On 2006-05-24 16:26, Mate Kapović wrote:
> You're basically saying that it was still *k'... I don't see the point in
> talking about "non-distinctive affrication" etc.
I simply mean that practically all true palatal stops (I mean those in
which the point of contact is at the back of the hard palate, not just
slightly advanced velars) are affricated no matter if the speakers are
aware of the affrication or not; in most cases they aren't, and the
affrication has no phonological relevance. But it is important from the
_phonetic_ point of view, since it's dramatically increased by any
further fronting, and the passage from /k'/ to any coronal affricate is
both continuous and natural, hence its wide occurrence cross-linguistically.

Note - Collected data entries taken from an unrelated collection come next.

- gas-phase dissociative ionization e⁻ + SnH2(NCMe) → SnH2⁺ (as loosely held pieces) + MeCN + 2 e⁻, NCMe: acetonitrile: PBE0-D3(BJ)//ωB97X-D3(BJ) (remark: not checked against measurements) thermochemical threshold at 0 K 8.38 eV
- interstitial H near the interface of Si3N4 on Si(001), 1.3 Å into the amorphous Si3N4 from interface 2, bonded to 1 N at charge +1, bonded to 1 Si at charge -1: HSE06 hybrid DFT (remark: one site in one model; a lower state of another sort isn't counted; the defect moves or rebonds away from this site; its depth differs with its charge; this method missed its lab check) effective Hubbard correlation energy U of the defect at charge 0 -2.89 eV
- the reaction AlH(CH3)2* → Al(CH3)2* + H* on Al-terminated θ-CuAl2(001) precovered with 2.2 acac per nm², 1.83 nm² cell, acac: acetylacetonate: RPBE//rev-vdW-DF2 (remark: the surface itself rearranges; the layer has a lower arrangement that the search missed; counts from the reactant's rearranged layer) reverse E_a relative to isolated adsorbed products 0.03 eV
- t-Hf0.5Zr0.5O2:Ca (P42/nmc) with 3.12% Ca on the cation sublattice and 1.56% charge-compensating V_O on the O sublattice, polar-phase (111) in-plane lattice, ε_∥ = -3%, this phase in its lowest-energy epitaxial orientation, single quasirandom Zr16Hf15CaO63 supercell: r2SCAN+rVV10 (remark: the tetragonal cell is distorted, and is tetragonal only on average) mean Ca charge state from Bader partitioning, positive for electron loss 1.58 e, mean Hf charge state from Bader partitioning, positive for electron loss 2.71 e, mean Zr charge state from Bader partitioning, positive for electron loss 2.68 e, mean O charge state from Bader partitioning, positive for electron loss -1.35 e
- low-density a-InGaZnO4 (ρ = 5.24 g/cm³), O atom (bonded to 3 In and 1 Zn; 3.21 Å from the defect) at an O vacancy (charge 0; the missing O was bonded to 2 In and 1 Zn; nearest metals In at 1.6 Å, In at 1.7 Å, Zn at 2.2 Å, Ga at 3.2 Å and Zn at 3.3 Å): r2SCAN meta-GGA (remark: not checked against measurements; a learned potential made the glass; with the core hole its sign may differ) O 1s XPS binding energy shift (initial-state approximation) referenced to the mean of all O sites in the defect-free film -0.40 eV, initial-state O 1s core-level binding energy shift relative to the same atom in the defect-free structure -0.11 eV
- polar orthorhombic (Pca21) Hf0.5Zr0.5O2 with Ge on 6.25% of the cation sites, (111) epitaxial film, biaxial strain of -1%, alloy modelled by one Hf15Zr15Ge2O64 SQS, spatially uniform switching where the spacer layers turn polar and the polar layers turn into spacers: HSE06 on r2SCAN+rVV10 geometries theoretical E_g (at the transition state) 5.80 eV
- Si-I, Fe–H complex (Fe(i)–H(i)), charge +2, spin 3/2, about Cs symmetry, nucleus: Si with 4 Si at 2.35 to 2.39 Å and 1 Fe at 2.81 Å, 2.81 Å from the atom with the most spin: PBEsol on HSE06 geometries net unpaired spin inside the atomic Voronoi polyhedron 0.004 electrons
- Cs/1H-MoS2 free-standing monolayer with two adjacent top-face S monovacancies (one Cs atom), landing site when arriving from above, periodic 79-atom sheet: r2SCAN+rVV10 HOMO energy referenced to vacuum at the atom-bearing face -4.45 eV, LUMO energy relative to the vacuum level on the atom's side -4.01 eV
- AlN(0001) with 75% of the surface Al atoms terminated by NH2 and 25% by NH3, after replacement of 6.0 NH2/nm² with Cl, lateral cell area of 1.00 nm²: r2SCAN+rVV10 (remark: a rebuilt layer, which a real surface needn't reach; the polar slab has an unscreened field) VBM of the upper half of the slab vs. vacuum -6.90 eV, conduction band edge of the slab's upper half on the absolute (vacuum) scale -2.59 eV
- amorphous In-Ga-Zn-O (In:Ga:Zn = 2:1:1), O atom (neighbours Ga at 1.85 Å (which has 4 O), Ga at 1.86 Å (4 O), Zn at 1.99 Å (4 O); 2.59 Å from the defect) at an O vacancy (charge +1; the missing O was bonded to 2 In and 2 Zn; nearest metals Zn at 1.9 Å, Zn at 2.0 Å, In at 2.4 Å, In at 2.5 Å and Ga at 3.3 Å): HSE06 on r2SCAN geometries (remark: not checked against measurements; a learned potential made the glass; it may ionize in a larger cell; this form is never the stable one in HSE06) oxygen-17 isotropic hyperfine coupling (HFC) -30.6 MHz, ¹⁷O hyperfine tensor eigenvalue closest to zero -26.3 MHz, principal ¹⁷O HFCC (middle in magnitude) -26.4 MHz, ¹⁷O HFC tensor principal value of greatest magnitude -39.1 MHz
- scission by aqueous OH⁻ of the Ti–N bond in a Ti(OH)3-NHTi(OH)3 cluster modeling the oxidized surface of titanium nitride, microsolvated by 3 additional H2O, c(etchant) = 1 mol/L, bond hydrolysis: B3LYP-D4/C-PCM (remark: this method missed its lab check; the metal has fewer neighbors than in many solids, so may react far more easily than its film; the metal may hold too few waters; ωB97M-V's barriers on metals are below measured ones; forms with a further bridge, which can be much lower, were left out) Gibbs free energy rise ΔG (25 °C, between the two barrier-defining points of ωB97M-V) 15.3 kJ mol⁻¹
- EtSH adsorbed on α-quartz SiO2(0001) with 9.7 geminal silanols per nm², coverage 0.70 × 10¹⁴ cm⁻², molecular state: r2SCAN+rVV10 deformation energy of the surface 0.19 eV, adsorbate deformation energy 0.00 eV, interaction energy of the deformed adsorbate and surface -0.63 eV, nonlocal dispersion component of E_ads -0.21 eV
- the reaction Al(N(CH3)2)2* + ScCl3* → Al(N(CH3)2)2Cl* + ScCl2* on Al/Sc-terminated Al3Sc(111): optB88-vdW//rev-vdW-DF2 (remark: this method puts whole depositions too far uphill) reaction energy with each species adsorbed separately 0.57 eV
- clean (110) facet of Mo, diethylzinc adsorbed on a full inhibitor layer of (dimethylamino)trimethylsilane (bound by SiMe3(NMe2) → SiC5H14N* + ½ H2; 2.0 per nm²), lateral cell area: 1.54 nm²: transition-state theory on optB88-vdW//r2SCAN+rVV10 (remark: not checked against measurements; the adsorbed precursor has a lower state, perhaps behind a barrier; the inhibitors move aside, over an unknown barrier; with estimated vibrations) Arrhenius activation energy for molecular desorption (250 °C) 0.89 eV, log10 of the molecular desorption rate constant in s⁻¹ at 150 °C 6.3, log10 of the molecular desorption rate constant in s⁻¹ at 250 °C 8.4, log10 of the molecular desorption rate constant in s⁻¹ at 350 °C 9.8
- B-Ta2O5 [C2/c], Si on the Ta site: r2SCAN meta-GGA Bader charge on Si for defect charge state q = +3 3.32 e, Bader charge on Si for defect charge state q = -1 3.32 e
- trigonal Ni2Al3(01-11) surface [P-3m1], outer planes as cut: Al/Ni/Al/Ni at depths of 0.0/0.4/0.9/1.4 Å, axes: 4.0 × 4.0 × 4.9 Å: r2SCAN+rVV10//rev-vdW-DF2 (remark: not checked against measurements) E_vac − E_F 4.45 eV
- amorphous HfO2 surface with an OH density of 6.7 nm⁻², reaction [C2H3O2]* + Hf(OtBu)4 → OtBu* + [C2H3O2]Hf(OtBu)3* (Hf(OtBu)4 = tetrakis(tert-butoxo)hafnium) at a full inhibitor layer of acetic acid (bound by AcOH + OH* → C2H3O2* + H2O; 6.7 per nm²), lateral cell area: 1.19 nm²: HSE06-D3(BJ)//r2SCAN+rVV10 (remark: not checked against measurements; crowded by its periodic images; from a constrained structure, not a true saddle; one patch of a glass that a learned potential made; other bonds change too) activation barrier relative to the adsorbed state 2.32 eV
- gas-phase dissociative ionization e⁻ + CoCl2(NMe3) → CoCl2⁺ + NMe3 + 2 e⁻: ωB97M-V//ωB97X-D3(BJ) (remark: not checked against measurements) thermochemical threshold at 0 K 12.12 eV
- ferroelectric LiTaO3 [R3c], Si on O's site: HSE06 hybrid DFT d_min(Si–O), q = 0 1.74 Å, Si off-site displacement, q = 0 0.82 Å, d_min(Si–Li), q = -2 2.31 Å, Si off-site displacement, q = -2 0.99 Å
- Ti(CH3NCH2)_ads → Ti_ads + CH3NCH2_ads step on the N/Ti-terminated TiN(100) surface: rev-vdW-DF2 (remark: this method puts whole depositions too far uphill) reaction energy with each species adsorbed separately 1.61 eV
- XeF2 adsorbed on bare Si0.5Ge0.5(100), with buckled dimers (p(2×2)), coverage 0.82 per nm², reacted: split into Xe (unbound) and 2 × F (on Si), 2 Xe-F bonds opened: r2SCAN+rVV10 (remark: one random arrangement of the alloy) net Bader charge on the adsorbate's original atoms -1.76 e, vacuum level shift upon adsorption 0.22 eV
- ionization of [Hf(C2H3O2)(OH)3(H2O)2] in water to its conjugate base [Hf(C2H3O2)(OH)4(H2O)]⁻ and H⁺, ligand, in any protonation state: acetate: ωB97M-V/C-PCM//B3LYP-D4 with no outer waters and a literature proton hydration energy (remark: the same calculation in ωB97M-V/SMD missed its lab check) dissociation constant (pKa, 25 °C) 5.6
- hydroxylated bixbyite Y2O3(111) [3.1 bridging OH nm⁻², 1.0 OH nm⁻² → Cl], reaction OH(surface) + HCl(g) → Cl(surface) + H2O(g), lateral cell area of 1.94 nm²: HSE06//r2SCAN+rVV10 (remark: not checked against measurements) mean energy of reaction for building up this coverage from zero -1.09 eV, mean reaction energy between 0.5 nm⁻² and this coverage -1.07 eV
- gaseous SiH3(NMe2), name: (dimethylamino)silane: ωB97M-V//ωB97X-D3(BJ) (remark: not checked against measurements) IE_v 8.55 eV, AIE 8.07 eV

I'd say that it's quite _unusual_ for palatal stops to remain
diachronically stable, and that they are far more frequently fronted
than retracted; hence my hunch that PIE *k^ was up to a certain point a
plain velar rather than a palatal. The languages in which it became a
palatal underwent parallel evolution towards full "satemisation", but
since its initial fronting was oddly unconstrained (back vowels didn't
prevent it), I think it's more likely to have happened just once rather
than several times independently (unaccountably, in languages forming a
geographical block).
There is more similarity in the development of Balto-Slavic and
Indo-Iranian (where we also have the early and complete merger of the *k
and *kW series and the RUKI rule), while the "satellite" languages,
Armenian and Albanian, show various idiosyncratic developments.